▸ **Assigned task**
Using the records below, give again exactly the lines from the line that contains "According to HSE, Li2TaSbO6" through the line that contains "According to r2SCAN+rVV10, Na2B2O5", both ends included, and only those.

____ Material supplied

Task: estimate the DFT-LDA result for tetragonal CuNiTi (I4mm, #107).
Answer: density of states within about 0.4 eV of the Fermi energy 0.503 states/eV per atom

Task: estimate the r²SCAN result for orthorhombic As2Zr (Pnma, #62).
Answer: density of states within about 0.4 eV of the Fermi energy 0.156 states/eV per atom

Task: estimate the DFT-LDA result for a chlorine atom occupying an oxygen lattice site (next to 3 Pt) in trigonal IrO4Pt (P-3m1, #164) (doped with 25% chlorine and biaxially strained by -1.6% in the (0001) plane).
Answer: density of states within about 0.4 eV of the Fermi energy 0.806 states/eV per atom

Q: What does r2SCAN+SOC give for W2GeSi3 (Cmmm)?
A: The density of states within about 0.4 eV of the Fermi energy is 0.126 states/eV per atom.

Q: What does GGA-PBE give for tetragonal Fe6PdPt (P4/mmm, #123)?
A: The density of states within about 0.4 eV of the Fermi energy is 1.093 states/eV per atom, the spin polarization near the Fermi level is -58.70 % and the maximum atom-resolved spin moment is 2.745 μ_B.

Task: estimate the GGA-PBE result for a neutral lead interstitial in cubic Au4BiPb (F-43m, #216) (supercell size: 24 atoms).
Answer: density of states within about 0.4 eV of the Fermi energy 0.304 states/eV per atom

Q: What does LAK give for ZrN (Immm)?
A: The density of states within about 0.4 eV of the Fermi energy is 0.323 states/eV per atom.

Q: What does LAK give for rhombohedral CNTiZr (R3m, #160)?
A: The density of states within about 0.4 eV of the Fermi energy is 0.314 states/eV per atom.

________
____ Material supplied

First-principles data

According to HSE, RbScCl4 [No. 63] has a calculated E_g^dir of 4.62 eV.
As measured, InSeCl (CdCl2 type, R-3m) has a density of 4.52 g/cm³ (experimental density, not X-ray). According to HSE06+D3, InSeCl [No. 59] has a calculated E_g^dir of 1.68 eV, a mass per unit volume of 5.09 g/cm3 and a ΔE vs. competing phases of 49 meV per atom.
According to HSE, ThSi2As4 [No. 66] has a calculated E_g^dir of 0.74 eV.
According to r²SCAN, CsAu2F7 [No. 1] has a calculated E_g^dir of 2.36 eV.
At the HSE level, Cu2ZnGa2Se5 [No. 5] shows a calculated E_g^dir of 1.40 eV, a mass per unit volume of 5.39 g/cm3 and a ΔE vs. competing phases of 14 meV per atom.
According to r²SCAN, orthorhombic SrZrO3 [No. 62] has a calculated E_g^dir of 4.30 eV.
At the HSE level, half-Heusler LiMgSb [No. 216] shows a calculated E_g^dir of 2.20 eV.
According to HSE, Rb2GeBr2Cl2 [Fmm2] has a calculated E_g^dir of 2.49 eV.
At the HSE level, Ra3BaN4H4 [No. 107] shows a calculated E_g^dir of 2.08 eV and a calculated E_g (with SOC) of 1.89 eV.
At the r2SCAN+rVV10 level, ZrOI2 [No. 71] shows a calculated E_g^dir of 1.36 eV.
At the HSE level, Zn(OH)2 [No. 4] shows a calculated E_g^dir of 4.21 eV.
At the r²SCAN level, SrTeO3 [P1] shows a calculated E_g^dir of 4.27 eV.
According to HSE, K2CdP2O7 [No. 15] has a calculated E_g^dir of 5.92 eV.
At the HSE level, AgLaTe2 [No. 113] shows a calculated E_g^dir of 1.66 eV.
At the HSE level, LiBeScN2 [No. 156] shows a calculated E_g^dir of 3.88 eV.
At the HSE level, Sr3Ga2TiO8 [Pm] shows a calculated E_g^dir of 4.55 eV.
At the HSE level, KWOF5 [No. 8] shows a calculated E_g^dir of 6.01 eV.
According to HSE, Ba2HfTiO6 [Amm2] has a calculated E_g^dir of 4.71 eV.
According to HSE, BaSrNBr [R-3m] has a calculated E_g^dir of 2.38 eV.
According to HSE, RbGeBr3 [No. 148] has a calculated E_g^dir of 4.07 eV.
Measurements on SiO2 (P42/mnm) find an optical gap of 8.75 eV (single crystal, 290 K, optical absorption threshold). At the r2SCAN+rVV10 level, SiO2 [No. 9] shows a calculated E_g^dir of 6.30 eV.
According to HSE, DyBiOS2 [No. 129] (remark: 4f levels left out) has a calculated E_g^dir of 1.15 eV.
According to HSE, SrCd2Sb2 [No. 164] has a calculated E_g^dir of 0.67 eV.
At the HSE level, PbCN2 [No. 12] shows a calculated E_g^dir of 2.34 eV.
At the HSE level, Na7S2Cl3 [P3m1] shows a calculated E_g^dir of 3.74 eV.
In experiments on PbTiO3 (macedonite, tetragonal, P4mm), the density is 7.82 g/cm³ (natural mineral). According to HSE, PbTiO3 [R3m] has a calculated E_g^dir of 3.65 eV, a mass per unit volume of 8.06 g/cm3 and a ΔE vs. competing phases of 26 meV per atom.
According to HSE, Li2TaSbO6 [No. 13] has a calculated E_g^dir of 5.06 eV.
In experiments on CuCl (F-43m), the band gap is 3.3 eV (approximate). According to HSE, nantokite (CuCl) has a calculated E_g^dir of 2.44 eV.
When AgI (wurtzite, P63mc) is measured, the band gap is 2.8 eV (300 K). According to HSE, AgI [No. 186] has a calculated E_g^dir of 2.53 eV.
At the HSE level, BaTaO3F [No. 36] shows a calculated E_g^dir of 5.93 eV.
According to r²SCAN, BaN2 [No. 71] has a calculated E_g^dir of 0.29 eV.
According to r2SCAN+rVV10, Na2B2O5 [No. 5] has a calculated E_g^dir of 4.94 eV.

________

▸ **Answer for this exercise**
According to HSE, Li2TaSbO6 [No. 13] has a calculated E_g^dir of 5.06 eV.
In experiments on CuCl (F-43m), the band gap is 3.3 eV (approximate). According to HSE, nantokite (CuCl) has a calculated E_g^dir of 2.44 eV.
When AgI (wurtzite, P63mc) is measured, the band gap is 2.8 eV (300 K). According to HSE, AgI [No. 186] has a calculated E_g^dir of 2.53 eV.
At the HSE level, BaTaO3F [No. 36] shows a calculated E_g^dir of 5.93 eV.
According to r²SCAN, BaN2 [No. 71] has a calculated E_g^dir of 0.29 eV.
According to r2SCAN+rVV10, Na2B2O5 [No. 5] has a calculated E_g^dir of 4.94 eV.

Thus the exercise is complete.